What has Libya got to do with us?
My straightforward answer is: a great deal. Yes, there is a moral case for action – the duty we have to stop a humanitarian crisis from unfolding. But the case for action is also rooted in our hard-headed national interest. It is in our national interest that countries on Europe’s edge are able to evolve towards more open and democratic government. Democracies are more likely to adhere to the international rule of law and be good, friendly neighbours. They are less likely to fight wars of aggression and commit violence against their own people.
So standing by while the legitimate aspirations of the Libyan people for a better future are snuffed out by brute force - that is clearly not in Britain’s interests. And think of the chilling signal it would send to other people across North Africa and the Middle East who are reaching for a better future too. But there are even more hard-headed reasons for the UK to take the action we propose.
If Gaddafi’s attacks on his own people succeed, Libya will become once again a pariah state, festering on Europe’s border, a source of instability, exporting strife beyond her borders. A state from which literally hundreds of thousands of citizens could seek to escape, putting huge pressure on us in Europe. We must also remember that Gaddafi is a dictator who has a track record of violence and support for terrorism against our country.

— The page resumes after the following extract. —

"mean_difference": 0.0479, "mean_absolute_difference_as_percent_of_the_mean_size": 17.1, "mean_absolute_difference_in_changes_between_members_as_percent_of_their_mean_size": 37.5}, "HSE06, relaxed against r²SCAN": {"on_each_member's_sign": {"agree": 23, "disagree": 0}, "on_each_pair's_order": {"agree": 215, "disagree": 1, "too_close_to_tell": 37}, "mean_difference": 0.0265, "mean_absolute_difference_as_percent_of_the_mean_size": 7.0, "mean_absolute_difference_in_changes_between_members_as_percent_of_their_mean_size": 14.9}}}, {"quantity": "the barrier of the lowest hop found at charge 0 (the vacancy moves), in eV", "methods_and_checks": ["Plane-wave PAW DFT, in periodic amorphous cells of about 72 metal atoms that a learned potential quenched and r²SCAN relaxed. r²SCAN found the structures, and the hybrids are single points there. DD-PBE0 has 1/ε∞ of exact exchange, and HISS is a double range-separated hybrid. \"HSE06, relaxed\" is no single point, but has each structure converged again in HSE06. At each charge DFT relaxed starting structures about the site, and for a full shell that stayed there a learned potential proposed more. The lowest form at the site was taken, which needn't be the lowest in the cell. Where hops were searched, it then settled, step by step, into any lower minimum that it reaches, with its electrons kept, over less than 0.2 eV or before any hop, and values are for the settled form unless they say otherwise. A vacancy lies at that O site of the perfect film which is left over when all O are matched to those by the least movement, so it can move while trapped electrons stay on some of the same metals. An ionised one often settles at another site, and its main level then includes that move. Annealing, which wasn't done, would let an ionised one find lower sites and the glass close up further about it, and so raise its levels. A hop moves an O or H by over 1.5 Å to another site, or changes what an H is bonded to. It keeps any trapped electrons all the way, and in r²SCAN has a barrier back of at least 0.15 eV. Its barrier is r²SCAN's highest saddle over the start, with no zero-point energy or correction for images. Where it has several, another may be higher in a hybrid or with its zero-point energy, and so slower. Its end may fall further. A single hop may be undone, so these aren't the activation energies of diffusion. A hop is a site's lowest of its sort in r²SCAN, even where the defect would sooner ionise. A site has no value where none of that sort was converged, so those that have one needn't be typical. Nor has it one in a method in which the hop is shallow, with a filled level at its start or saddle over the conduction edge or within 0.3 eV of it. Against the RPA at the same structures, 36 barriers of defects with H were on average 12% lower in r²SCAN, and 7 to 8% in HSE06 and DD-PBE0, while HISS's scattered by 12%. For 24 of bare vacancies, the root mean square difference was 5% in HSE06 and DD-PBE0, 10% in r²SCAN and 14% in HISS. Converged again in cells eight times as large, in r²SCAN at the lower cutoff, 61 barriers moved by 0.10 eV (root mean square; 12% of their mean), and most where the defect rearranges the film widely. Nine more had saddles whose filled level lay over r²SCAN's conduction edge or within 0.3 eV of it, and at least four of those ionised. Even with their electrons kept at the defect, the nine fell by 25% on average (17% in HSE06 at those structures), and two by over 75%. We found no measured barrier or rate that is known to be this defect's, so these values are unchecked. Models of films' anneals and transistors' drift that were built on like calculations have missed their tests against measurements."], "members": [{"member": "cell 1, site 131 (InZn3)", "note": "Its defect led to a lower form of the cell. In r²SCAN it would probably ionise first.", "HSE06": 1.5, "DD-PBE0": 1.51, "HISS": 1.55, "HSE06, relaxed": 1.5}, {"member": "cell 1, site 141 (In3)", "note": "In r²SCAN it would probably ionise first.", "r²SCAN": 1.17, "HSE06": 1.2, "DD-PBE0": 1.21, "HISS": 1.42, "HSE06, relaxed": 1.2}, {"member": "cell 2, site 143 (InZn3)", "note": "In r²SCAN it would probably ionise first.", "HSE06": 2.01, "DD-PBE0": 2.04, "HISS": 2.24, "HSE06, relaxed": 1.98}, {"member": "cell 3, site 78 (InZn3)", "r²SCAN": 0.56, "HSE06": 0.47, "DD-PBE0": 0.46, "HISS": 0.3, "HSE06, relaxed": 0.47}, {"member": "cell 5, site 98 (Zn4)", "note": "In r²SCAN it would probably ionise first.", "DD-PBE0": 1.69}, {"member": "cell 6, site 72 (In2Zn2)", "note": "Its defect led to a lower form of the cell. In r²SCAN it would probably ionise first.", "DD-PBE0": 1.39, "HISS": 1.62}], "agreement": {"margin": 0.05, "all methods": {"on_each_member's_sign": {"agree": 5, "disagree": 0}, "on_each_pair's_order": {"agree": 9, "disagree": 1}}, "HISS against DD-PBE0": {"on_each_member's_sign": {"agree": 5, "disagree": 0}, "on_each_pair's_order": {"agree": 9, "disagree": 1}, "mean_difference": 0.104, "mean_absolute_difference_as_percent_of_the_mean_size": 12.7, "mean_absolute_difference_in_changes_between_members_as_percent_of_their_mean_size": 27.5}, "HSE06 against DD-PBE0": {"on_each_member's_sign": {"agree": 4, "disagree": 0}, "on_each_pair's_order": {"agree": 6, "disagree": 0}, "mean_difference": -0.01, "mean_absolute_difference_as_percent_of_the_mean_size": 1.1, "mean_absolute_difference_in_changes_between_members_as_percent_of_their_mean_size": 2.4}, "HSE06, relaxed against DD-PBE0": {"on_each_member's_sign": {"agree": 4, "disagree": 0}, "on_each_pair's_order": {"agree": 6, "disagree": 0}, "mean_difference": -0.0175, "mean_absolute_difference_as_percent_of_the_mean_size": 1.7, "mean_absolute_difference_in_changes_between_members_as_percent_of_their_mean_size": 4.2}, "r²SCAN against DD-PBE0": {"on_each_member's_sign": {"agree": 2, "disagree": 0}, "on_each_pair's_order": {"agree": 1, "disagree": 0}, "mean_difference": 0.03, "mean_absolute_difference_as_percent_of_the_mean_size": 8.4, "mean_absolute_difference_in_changes_between_members_as_percent_of_their_mean_size": 18.7}}}]}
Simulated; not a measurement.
{"formula": "SrS", "space_group": "Fm-3m", "property": "band gap", "method": {"name": "HSE06, without phonons or spin–orbit coupling, but for the values that name the coupling", "program": "dft", "known_error": "In our tests on 150 semiconductors to which it gave 1 to 4 eV, HSE06 missed the measured gap by 0.3 eV on average, and was up to about 1 eV too narrow in ionic ones."}, "structure": {"cell": {"a": 6.017}, "sites": [["Sr", "4a", 0, 0, 0], ["S", "4b", 0.5, 0.5, 0.5]], "relaxed_in": "r²SCAN+rVV10", "starting_structure": "a measured one from the Crystallography Open Database"}, "values": {"band_gap_eV": 3.44, "gap_type": "indirect", "valence_top_at": "Γ", "conduction_bottom_at": "X", "least_direct_gap_eV": 3.97, "least_direct_gap_at": "X", "band_gap_with_spin_orbit_eV": 3.4}, "measured": ["The measured band gap is 4.32 eV, at an unstated temperature, taken here to be of the form with space group Fm-3m (quoted by Chaudhry et al., arXiv:1401.2177, 2014).", "A measured gap includes the effects of vibrations and of spin–orbit coupling, which usually narrow it, and an optical one is lower again by the exciton's binding. Where the gap is indirect, a value that isn't said to be direct or indirect may be the lowest direct gap.", "Measured: band gap 4.1 eV (298 K).", "Measured: smallest direct gap 4.83 eV (NaCl structure, 2 K, at X)."], "ground_state": {"method": "r²SCAN+rVV10", "program": "dft", "energy_above_hull_meV_per_atom": 0, "band_gap_eV": 2.85, "magnetic_order": "none"}, "notes_on_the_results": {"notes": ["The gap with spin–orbit coupling is HSE06's, less the 0.04 eV that the coupling takes from the gap in r²SCAN on this structure."]}, "run_times": {"this_property": ["HSE06 single point (2 atoms, 6×6×6 k-mesh): 3 s on 16 vCPUs (Intel Xeon).", "r²SCAN single point, 2 runs (2 atoms): 1 s (6×6×6 k-mesh) and 1 s (9×9×9 k-mesh) on 4 vCPUs (Intel Xeon).", "r²SCAN single point with band energies, 2 runs (2 atoms, 6×6×6 k-mesh): 1 s (bands at 46 k-points) and 1 s (bands at 6 k-points) on 4 vCPUs (Intel Xeon).", "r²SCAN+SOC single point with band energies (2 atoms, 6×6×6 k-mesh, with a search for the band edges): 7 s on 4 vCPUs (Intel Xeon).", "Together these used 92 vCPU-seconds.", "Of these, the runs added for a study of the band edges with spin–orbit coupling used 44 vCPU-seconds."]}}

The people of Lockerbie, one hundred miles away from here, know what he is capable of.
Is this going to be another Iraq?
The answer is very clearly no. The UN resolution – which we, with the Lebanese, the US and French helped draft – makes it quite clear there will be no foreign occupation of Libya. The people of Libya don’t want that, and neither do the UK and its allies. It is not going to happen. And it is not just that this time, the action has the full and unambiguous legal authority of the United Nations; nor is it just that this time it is backed by Arab countries, and by a broad international coalition.
There are millions in the Arab world who want to know that the UN, the US, the UK, the international community care about their hardship, their suffering and their oppression. There is – if you like - an Arab world, not just Arab leaders, asking us to act with them to stop the slaughter. We should answer that call.